For example, if the label says 760612.1400, you know that whatever is
recorded on this cassette was recorded on June 12, 1976 from 2:00 PM to
2:59.999 PM. So if you know, from other information, that you recorded a
conversation with your lawyer on June 12, 1976 at about 2:30 PM, all you
have to do is find the tape with that label and play it to find out what
the conversation was about. You don't have to know in advance anything
about the conversation except the date and time it was recorded. You evoke
the "memory" of the conversation by, in this case, using its temporal address.
Where does the address come from? Well, you might keep a written log, in
which you find "Fatal conv. with Lwyr -- 760612.1430". To find the actual
conversation, you refer to a list in which the entries are much shorter
than the conversation, and give you only a pointer to where the whole
conversation is stored. This is known as an "index" and is a way of making
memory searches faster. To search ten years of indices might take you only
a tenth of a year instead of an average of five years.

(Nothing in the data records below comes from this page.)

Si 0.611 8.861 14.263
Si -3.98 10.508 14.517
H -4.834 8.401 14.727
O -2.091 4.323 14.828
H -1.173 10.127 14.783
O 6.011 5.963 14.926
F 1.447 0.524 15.024
O 4.864 10.715 15.009
O 6.93 1.288 15.122
O 2.34 2.959 15.109
H 10.384 3.46 15.093
H 5.58 5.102 15.125
O 1.259 7.664 15.129
O -4.137 8.953 15.114
H 4.459 9.839 15.126
H 1.939 2.078 15.241
H -0.352 4.805 15.156
O 0.597 5.053 15.22
H 0.911 6.742 15.17
O -0.392 9.749 15.238
H 8.905 1.692 15.309
O 9.865 1.85 15.276
H 4.242 3.214 15.273
O 5.204 3.395 15.274
H 3.353 7.846 15.253
O 4.304 8.051 15.276
H 6.538 0.445 15.396
H 7.971 6.052 15.367
O 8.936 6.11 15.5
F -3.009 10.796 15.9
H -3.164 8.491 16.15
H -1.497 8.71 16.442
N -2.355 8.319 16.86
H -2.269 7.325 17.051
H -2.564 8.838 17.708

A slab (2 F, 31 H, 1 N, 83 O and 35 Si atoms), relaxed in r2SCAN+rVV10 with the first 56 atoms held:
152
Lattice="12.8783 0 0 -6.4392 11.153 0 0 0 25" pbc="T T F"
O 4.898 0.035 6
H 0.004 0.703 6.009
O 0.299 1.628 6
H 8.283 2.296 6.009
O 8.578 3.221 6
H 3.683 3.89 6.009
O 3.978 4.815 6
H -0.916 5.483 6.009
O -0.621 6.408 6
H 7.363 7.076 6.009
O 7.658 8.001 6
H 2.764 8.669 6.009
O 3.058 9.595 6
H -1.836 10.263 6.009
H 6.634 0.006 6.192
H 2.035 1.599 6.192
H 10.314 3.192 6.192
H 5.714 4.786 6.192
H 1.115 6.379 6.192
H -3.484 7.972 6.192
H 4.794 9.565 6.192
O 7.541 0.274 6.441
O 2.942 1.867 6.441
O -1.658 3.46 6.441
O 6.621 5.053 6.441
O 2.022 6.647 6.441
O -2.578 8.24 6.441
O 5.701 9.833 6.441
Si 4.106 0.968 7.098
Si -0.493 2.562 7.098
Si 7.786 4.155 7.098
Si 3.187 5.748 7.098
Si -1.413 7.341 7.098
Si 6.866 8.935 7.098
Si 2.267 10.528 7.098
O 9.677 0.513 7.697
O 5.077 2.107 7.697
O 0.478 3.7 7.697
O 8.757 5.293 7.697
O 4.157 6.887 7.697
O -0.442 8.48 7.697
O -5.042 10.073 7.697
O -0.869 1.538 8.291
O 7.41 3.131 8.291
O 2.81 4.724 8.291
O -1.789 6.317 8.291
O 6.49 7.911 8.291
O 1.891 9.504 8.291
O -2.709 11.097 8.291
Si 10.744 0.739 8.89
Si 6.144 2.333 8.89
Si 1.545 3.926 8.89
Si -3.054 5.519 8.89
Si 5.225 7.113 8.89
Si 0.625 8.706 8.89
Si -3.974 10.299 8.89
O 6.611 0.908 9.477
O 2.016 2.511 9.497
O 10.302 4.097 9.479
O 5.692 5.688 9.478
O 1.062 7.271 9.469
O -3.517 8.873 9.479
O 4.789 10.472 9.48
O 10.089 1.571 10.107
O 5.467 3.165 10.098
O 0.865 4.759 10.102
O 9.148 6.346 10.097
O 4.551 7.949 10.097
O -0.038 9.536 10.104
O -4.644 11.141 10.097
Si 1.782 1.478 10.722
Si 10.074 3.069 10.705
Si 5.438 4.66 10.695
Si 0.815 6.255 10.698
Si -3.769 7.841 10.698
Si 4.539 9.446 10.703
Si -0.079 11.034 10.699
O 4.926 0.067 11.408
O 0.349 1.691 11.44
O 8.614 3.245 11.388
O 3.998 4.873 11.401
O -0.608 6.442 11.444
O 7.654 8.005 11.381
O 3.093 9.665 11.39
O 7.517 0.138 11.797
O 2.966 1.718 11.794
O -1.639 3.331 11.794
O 6.605 4.901 11.79
O 1.997 6.54 11.765
O -2.603 8.093 11.786
O 5.69 9.672 11.815
Si 3.285 5.874 12.449
Si 4.231 1.026 12.512
Si -0.37 2.644 12.531
Si 7.902 4.22 12.456
Si -1.336 7.424 12.51
Si 6.993 8.989 12.485
Si 2.372 10.621 12.474
O 8.997 5.311 12.923
O 4.37 6.973 12.923
O 9.853 0.582 12.988
O 5.312 2.143 12.972
O -0.248 8.506 13.009
O -4.765 10.02 12.951
O 0.709 3.73 13.06
O -0.924 1.877 13.836
O 7.433 3.458 13.808
O 2.813 5.145 13.811
O -1.844 6.659 13.849
O 6.509 8.196 13.822
O 1.915 9.804 13.793
O 3.821 0.229 13.854
F 1.57 0.969 14.118
Si 5.238 7.3 14.244
Si 10.725 0.954 14.303
Si 6.176 2.547 14.277
Si 1.576 4.239 14.331
Si -3.013 5.623 14.255
Si 0.648 8.932 14.29
Si -4.046 10.628 14.286
F -3.164 9.289 14.793
H 2.066 2.181 14.938
O -2.168 4.406 14.91
O 5.949 6.045 14.999
O 6.899 1.332 15.066
H 10.29 3.549 15.149
H 5.546 5.152 15.123
H 7.848 6.048 15.082
O 1.371 7.73 15.097
H -1.258 9.782 15.073
H 4.564 9.971 15.147
O 4.969 10.855 15.069
H 6.513 0.435 15.181
O 2.316 3.094 15.211
H 4.264 3.299 15.247
O 5.227 3.479 15.24
H -0.345 4.926 15.225
H 0.963 6.843 15.227
O -0.302 9.877 15.236
H 8.832 1.68 15.285
O 9.79 1.867 15.294
O 0.6 5.176 15.253
O 8.781 6.21 15.339
H 3.349 7.984 15.271
O 4.31 8.168 15.281
O -4.919 10.473 15.743
H -5.747 10.975 15.697
H 8.324 7.498 16.344
H -5.07 9.151 16.408
H 6.767 7.832 16.837
N 7.728 8.168 16.879
H 8.027 8.207 17.847

A slab (2 F, 31 H, 1 N, 83 O and 35 Si atoms), relaxed in r2SCAN+rVV10 with the first 56 atoms held:
152
Lattice="12.8783 0 0 -6.4392 11.153 0 0 0 25" pbc="T T F"
O 4.898 0.035 6
H 0.004 0.703 6.009
O 0.299 1.628 6
H 8.283 2.296 6.009
O 8.578 3.221 6
H 3.683 3.89 6.009
O 3.978 4.815 6
H -0.916 5.483 6.009
O -0.621 6.408 6
H 7.363 7.076 6.009
O 7.658 8.001 6
H 2.764 8.669 6.009
O 3.058 9.595 6
H -1.836 10.263 6.009
H 6.634 0.006 6.192
H 2.035 1.599 6.192
H 10.314 3.192 6.192
H 5.714 4.786 6.192
H 1.115 6.379 6.192
H -3.484 7.972 6.192
H 4.794 9.565 6.192
O 7.541 0.274 6.441
O 2.942 1.867 6.441
O -1.658 3.46 6.441
O 6.621 5.053 6.441
O 2.022 6.647 6.441
O -2.578 8.24 6.441
O 5.701 9.833 6.441
Si 4.106 0.968 7.098
Si -0.493 2.562 7.098
Si 7.786 4.155 7.098
Si 3.187 5.748 7.098
Si -1.413 7.341 7.098
Si 6.866 8.935 7.098
Si 2.267 10.528 7.098
O 9.677 0.513 7.697
O 5.077 2.107 7.697
O 0.478 3.7 7.697
O 8.757 5.293 7.697
O 4.157 6.887 7.697
O -0.442 8.48 7.697
O -5.042 10.073 7.697
O -0.869 1.538 8.291
O 7.41 3.131 8.291
O 2.81 4.724 8.291
O -1.789 6.317 8.291
O 6.49 7.911 8.291
O 1.891 9.504 8.291
O -2.709 11.097 8.291
Si 10.744 0.739 8.89
Si 6.144 2.333 8.89
Si 1.545 3.926 8.89
Si -3.054 5.519 8.89
Si 5.225 7.113 8.89
Si 0.625 8.706 8.89
Si -3.974 10.299 8.89
O 6.64 0.911 9.465
O 2.026 2.508 9.487
O 10.292 4.103 9.495
O 5.705 5.695 9.487
O 1.099 7.284 9.483
O -3.499 8.879 9.484
O 4.795 10.481 9.494
O 10.039 1.581 10.082
O 5.48 3.166 10.105
O 0.84 4.753 10.082
O 9.144 6.362 10.098
O 4.541 7.95 10.09
O -0.061 9.534 10.09
O -4.651 11.127 10.1
Si 1.728 1.472 10.69
Si 10.005 3.07 10.708
Si 5.436 4.666 10.705
Si 0.792 6.246 10.684
Si -3.779 7.856 10.704
Si 4.497 9.444 10.698
Si -0.1 11.034 10.671
O 4.86 0.109 11.279
O 0.264 1.663 11.336
O 3.964 4.866 11.347
O -0.666 6.474 11.339
O 3.027 9.668 11.33
O 8.57 3.324 11.404
O 7.653 8.092 11.383
O 7.44 0.102 11.832
O 2.851 1.698 11.838
O -1.729 3.276 11.829
O 6.558 4.918 11.842
O 1.913 6.448 11.829
O -2.647 8.106 11.836
O 5.615 9.662 11.848
Si 4.18 1.012 12.428
Si -0.438 2.573 12.477
Si 7.859 4.25 12.535
Si 3.232 5.781 12.463
Si -1.352 7.393 12.483
Si 6.893 8.952 12.524
Si 2.328 10.59 12.462
O 9.809 0.557 12.959
O 5.244 2.087 12.967
O 0.638 3.671 12.964
O 4.248 6.916 12.97
O -0.275 8.489 12.991
O 8.902 5.344 13.096
O -4.957 10.071 13.104
O 3.777 0.094 13.705
O -0.843 1.695 13.771
O 7.382 3.367 13.805
O 2.819 4.9 13.762
O -1.776 6.556 13.787
O 6.453 8.043 13.776
O 1.923 9.714 13.763
Si 1.546 4.035 14.249
Si -3.863 10.333 14.234
Si 10.758 0.821 14.258
Si 6.163 2.42 14.265
Si 5.184 7.173 14.275
Si 0.693 8.793 14.254
Si -2.967 5.602 14.358
O -2.119 4.294 14.831
F -3.174 9.014 14.764
O 6.935 1.168 14.94
O 1.415 7.514 14.931
O 4.957 10.666 14.926
O 2.273 2.754 14.957
H 5.358 4.98 15.043
O 5.787 5.852 14.954
H 10.335 3.456 15.112
H 0.983 6.655 15.125
H 4.514 9.813 15.105
H 6.536 0.303 15.161
H -0.338 4.72 15.215
H 8.929 1.592 15.286
O 9.888 1.757 15.287
H 4.242 3.015 15.258
O 5.191 3.23 15.308
O 0.626 4.909 15.275
H 3.351 7.866 15.332
O 4.301 8.085 15.316
O -0.159 9.691 15.335
H 1.751 2.056 15.369
H -1.058 9.39 15.517
F -4.529 11.053 15.472
O 9.161 6.199 15.637
H 8.609 7.01 15.684
H 6.91 8.808 16.404
O 7.673 8.259 16.61
H 6.498 5.546 17.12
H 7.339 7.543 17.219
H 7.979 5.502 17.788
N 7.062 5.931 17.872
H 6.657 5.645 18.754

A slab (2 F, 31 H, 1 N, 83 O and 35 Si atoms), relaxed in r2SCAN+rVV10 with the first 56 atoms held:
152
Lattice="12.8783 0 0 -6.4392 11.153 0 0 0 25" pbc="T T F"
O 4.898 0.035 6
H 0.004 0.703 6.009
O 0.299 1.628 6
H 8.283 2.296 6.009
O 8.578 3.221 6
H 3.683 3.89 6.009
O 3.978 4.815 6
H -0.916 5.483 6.009
O -0.621 6.408 6
H 7.363 7.076 6.009
O 7.658 8.001 6
H 2.764 8.669 6.009
O 3.058 9.595 6
H -1.836 10.263 6.009
H 6.634 0.006 6.192
H 2.035 1.599 6.192
H 10.314 3.192 6.192
H 5.714 4.786 6.192
H 1.115 6.379 6.192
H -3.484 7.972 6.192
H 4.794 9.565 6.192
O 7.541 0.274 6.441
O 2.942 1.867 6.441
O -1.658 3.46 6.441
O 6.621 5.053 6.441
O 2.022 6.647 6.441
O -2.578 8.24 6.441
O 5.701 9.833 6.441
Si 4.106 0.968 7.098
Si -0.493 2.562 7.098
Si 7.786 4.155 7.098
Si 3.187 5.748 7.098
Si -1.413 7.341 7.098
Si 6.866 8.935 7.098
Si 2.267 10.528 7.098
O 9.677 0.513 7.697
O 5.077 2.107 7.697
O 0.478 3.7 7.697
O 8.757 5.293 7.697
O 4.157 6.887 7.697
O -0.442 8.48 7.697
O -5.042 10.073 7.697
O -0.869 1.538 8.291
O 7.41 3.131 8.291
O 2.81 4.724 8.291
O -1.789 6.317 8.291
O 6.49 7.911 8.291
O 1.891 9.504 8.291
O -2.709 11.097 8.291
Si 10.744 0.739 8.89
Si 6.144 2.333 8.89
Si 1.545 3.926 8.89
Si -3.054 5.519 8.89
Si 5.225 7.113 8.89
Si 0.625 8.706 8.89
Si -3.974 10.299 8.89
O 6.623 0.906 9.468
O 2.013 2.502 9.479
O 10.294 4.105 9.501
O 5.7 5.694 9.489
O 1.13 7.284 9.457
O -3.511 8.881 9.499
O 4.796 10.485 9.501
O 10.044 1.582 10.084
O 5.476 3.167 10.101
O 0.853 4.752 10.086
O 9.14 6.361 10.096
O 4.555 7.956 10.095
O -0.066 9.528 10.092
O -4.654 11.131 10.099
Si 1.73 1.474 10.692
Si 10.005 3.069 10.711
Si 5.432 4.663 10.706
Si 0.813 6.255 10.659
Si -3.784 7.85 10.716
Si 4.519 9.447 10.709
Si -0.11 11.029 10.676
O 4.861 0.098 11.314
O -0.657 6.499 11.267
O 0.275 1.668 11.364
O 8.566 3.309 11.402
O 3.962 4.861 11.355
O 7.654 8.066 11.418
O 3.052 9.66 11.355
O 7.45 0.1 11.816
O 2.865 1.722 11.818
O -1.732 3.278 11.84
O 6.56 4.912 11.838
O 1.92 6.463 11.816
O -2.645 8.089 11.844
O 5.649 9.677 11.849
Si 4.182 1.038 12.439
Si -1.324 7.385 12.442
Si -0.439 2.581 12.493
Si 7.853 4.234 12.531
Si 3.234 5.793 12.458
Si 6.92 8.967 12.547
Si 2.329 10.591 12.462
O 5.258 2.119 12.946
O 4.265 6.928 12.945
O 9.806 0.567 12.953
O 0.62 3.689 12.996
O -0.25 8.474 12.959
O 8.908 5.319 13.083
O -4.894 10.05 13.118
O 3.76 0.187 13.747
O -1.698 6.466 13.707
O -0.867 1.721 13.796
O 7.385 3.371 13.814
O 2.803 4.946 13.772
O 6.429 8.113 13.825
O 1.911 9.739 13.774
Si 10.713 0.868 14.267
Si 6.151 2.437 14.268
Si 1.542 4.066 14.268
Si -2.971 5.665 14.319
Si 5.178 7.184 14.264
Si 0.662 8.829 14.252
Si -3.827 10.353 14.286
O 6.912 1.176 14.939
O 5.838 5.89 14.928
O 2.28 2.796 14.976
O -2.283 4.397 15.049
O 1.405 7.571 14.958
O -3.039 9.143 14.974
O 4.861 10.716 15.001
H 6.505 0.309 15.148
H -3.365 8.201 15.137
H 4.411 9.852 15.051
H 10.186 3.512 15.175
H 5.417 5.042 15.157
H 0.978 6.712 15.16
H 8.865 1.633 15.264
O 9.821 1.827 15.254
H 1.793 2.023 15.283
H 4.235 3.047 15.263
O 5.186 3.253 15.306
H -0.325 4.763 15.289
O 0.635 4.95 15.3
O -3.674 6.716 15.321
H 3.28 7.85 15.262
O 4.237 8.06 15.298
H -1.216 9.502 15.265
O -0.258 9.71 15.276
F -4.639 11.151 15.416
H 8.592 6.596 16.11
H 6.748 9.595 16.551
H 5.48 8.633 16.902
N 6.423 8.88 17.198
F 7.782 6.855 17.345
H 7.194 7.756 17.258
H 6.364 9.309 18.116

A slab (2 F, 31 H, 1 N, 83 O and 35 Si atoms), relaxed in r2SCAN+rVV10 with the first 56 atoms held:
152
Lattice="12.8783 0 0 -6.4392 11.153 0 0 0 25" pbc="T T F"
O 4.898 0.035 6
H 0.004 0.703 6.009
O 0.299 1.628 6
H 8.283 2.296 6.009
O 8.578 3.221 6
H 3.683 3.89 6.009
O 3.978 4.815 6
H -0.916 5.483 6.009
O -0.621 6.408 6
H 7.363 7.076 6.009
O 7.658 8.001 6
H 2.764 8.669 6.009
O 3.058 9.595 6
H -1.836 10.263 6.009
H 6.634 0.006 6.192
H 2.035 1.599 6.192
H 10.314 3.192 6.192
H 5.714 4.786 6.192
H 1.115 6.379 6.192
H -3.484 7.972 6.192
H 4.794 9.565 6.192
O 7.541 0.274 6.441
O 2.942 1.867 6.441
O -1.658 3.46 6.441
O 6.621 5.053 6.441
O 2.022 6.647 6.441
O -2.578 8.24 6.441
O 5.701 9.833 6.441
Si 4.106 0.968 7.098
Si -0.493 2.562 7.098
Si 7.786 4.155 7.098
Si 3.187 5.748 7.098
Si -1.413 7.341 7.098
Si 6.866 8.935 7.098
Si 2.267 10.528 7.098
O 9.677 0.513 7.697
O 5.077 2.107 7.697
O 0.478 3.7 7.697
O 8.757 5.293 7.697
O 4.157 6.887 7.697
O -0.442 8.48 7.697
O -5.042 10.073 7.697
O -0.869 1.538 8.291
O 7.41 3.131 8.291
O 2.81 4.724 8.291
O -1.789 6.317 8.291
O 6.49 7.911 8.291
O 1.891 9.504 8.291
O -2.709 11.097 8.291
Si 10.744 0.739 8.89
Si 6.144 2.333 8.89
Si 1.545 3.926 8.89
Si -3.054 5.519 8.89
Si 5.225 7.113 8.89
Si 0.625 8.706 8.89
Si -3.974 10.299 8.89
O 6.63 0.908 9.466
O 2.026 2.515 9.505
O 10.295 4.102 9.496
O 5.694 5.69 9.484
O 1.092 7.285 9.483
O -3.494 8.886 9.493
O 4.806 10.472 9.463
O 10.06 1.566 10.092
O 5.464 3.157 10.098
O 0.854 4.768 10.091
O 9.15 6.37 10.098
O 4.536 7.944 10.089
O -0.061 9.534 10.093
O -4.659 11.135 10.092
Si 1.732 1.472 10.707
Si 10.011 3.058 10.699
Si 5.414 4.654 10.692
Si 0.823 6.261 10.704
Si -3.763 7.863 10.716
Si 4.489 9.446 10.67
Si -0.111 11.035 10.677
O 4.857 0.103 11.302
O 8.539 3.251 11.338
O 3.017 9.693 11.278
O 0.266 1.681 11.35
O 3.955 4.843 11.357
O -0.609 6.493 11.418
O 7.672 8.107 11.408
O 7.434 0.114 11.831
O -1.743 3.285 11.84
O 6.551 4.891 11.818
O 1.98 6.497 11.809
O -2.623 8.103 11.842
O 5.595 9.665 11.827
O 2.85 1.678 11.863
Si 2.331 10.597 12.432
Si 4.167 0.974 12.473
Si -0.443 2.585 12.49
Si 7.844 4.181 12.463
Si 3.264 5.791 12.471
Si -1.329 7.426 12.533
Si 6.9 9.017 12.505
O 9.809 0.571 12.927
O 5.225 2.056 13.024
O 0.625 3.686 12.997
O 8.936 5.26 12.958
O 4.358 6.859 12.974
O -4.988 10.175 13.046
O -0.289 8.518 13.094
O 3.762 0.041 13.733
O 1.963 9.698 13.716
O -0.873 1.722 13.785
O 7.397 3.348 13.771
O 2.8 4.96 13.779
O -1.823 6.561 13.812
O 6.482 8.146 13.802
Si 10.719 0.848 14.25
Si 6.168 2.43 14.289
Si 1.547 4.068 14.272
Si -3.039 5.598 14.258
Si 5.252 7.211 14.281
Si 0.728 8.847 14.325
Si -3.96 10.387 14.269
O 4.897 10.699 14.946
O 6.931 1.21 15.015
O 2.312 2.826 14.987
O -2.281 4.366 14.975
O 6.041 5.959 14.956
O 1.46 7.547 14.965
H -3.846 8.179 14.984
H 10.203 3.476 15.135
O -3.48 9.081 15.057
H 4.458 9.851 15.133
H 6.586 0.308 15.232
O 9.825 1.803 15.244
H 5.63 5.09 15.158
H 7.892 6.219 15.197
H 1.009 6.711 15.2
F 1.763 0.182 15.341
H 8.869 1.603 15.265
H 1.859 2.017 15.261
H 4.3 3.176 15.28
O 5.258 3.353 15.296
H -0.332 4.763 15.27
O 0.626 4.948 15.295
O 8.849 6.427 15.283
H 3.34 7.81 15.284
O 4.295 8.021 15.323
O -0.014 9.786 15.415
H -0.395 9.341 16.225
H -3.497 7.242 17.165
F -0.854 8.512 17.431
H -3.741 8.828 17.449
H -1.902 8.288 17.583
N -3.213 8.019 17.761
H -3.458 7.81 18.722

If the index entries
are categorized and sorted, so you can zip right to the L's and find
"Lawyer", then to the F's to find "fatal" then you only need to search the
entries under "L" and "F" and it might take only a hundredth or a
thousandth of a year to find when that fatal conversation was.
But suppose all that you know about the fatal conversation is that the
lawyer was, for some strange reason, wearing a cowboy hat during it. You
don't know _when_ it happened, but you do know part of the content of the
whole experience. Now the temporal index will do you no good. What you need
to do is search all the tapes -- video tapes now, of course -- for
instances in which there is a lawyer and a cowboy hat, with the lawyer
wearing the hat. Two configurations and one relationship.
If you really had to search all the recordings for this information, it
would still take at least 5 years, on the average, to search 10 years of
information, assuming you could look for three items of information at
once. But suppose that somehow you could broadcast these three items to
your library of tapes, and that each tape were connected to a little
librarian that could play that tape to see if it held a lawyer AND a cowboy
hat AND the relationship "HAT ON LAWYER". Each librarian who found a match
would flip a switch turning on a light if the items were found. After
issuing the request "Lawyer and hat and hat-on-lawyer," you would wait one
hour and then look to see what lights were lit. With one librarian per
tape, it would take just one hour to scan all ten years of data and light
all the lights for times when the requested combination was found. This
would require 87,660 librarians, tapes, and tape players, but who cares?
They're small.
Notice that the address we are now using has nothing specific to do with
the actual conversation we're trying to retrieve. It's just a few items
that were "associated" with the conversation for the simple reason that
they existed at the same time the conversation took place and were recorded
as part of the same overall experience -- uh, video tape. There are no
actual associative links, however -- those are formed at the time of
retrieval.
This is called "content-addressed memory." It has the advantage that no
preset addressing scheme is needed as long as everything that happens at
the same time is recorded in parallel. The disadvantage, of course, is that
you do not retrieve just one unique recording. The response of the
librarians gives you ALL the tapes on which the requested three items were
recorded. You then have to search them one at a time to see what they're
about, and there's no guarantee that you'll find the one you really need
first. However, this method is very fast, since all the librarians are
working at once and each deals only with a brief period of time. And with
care, one can truly form unique addresses which yield one unique result.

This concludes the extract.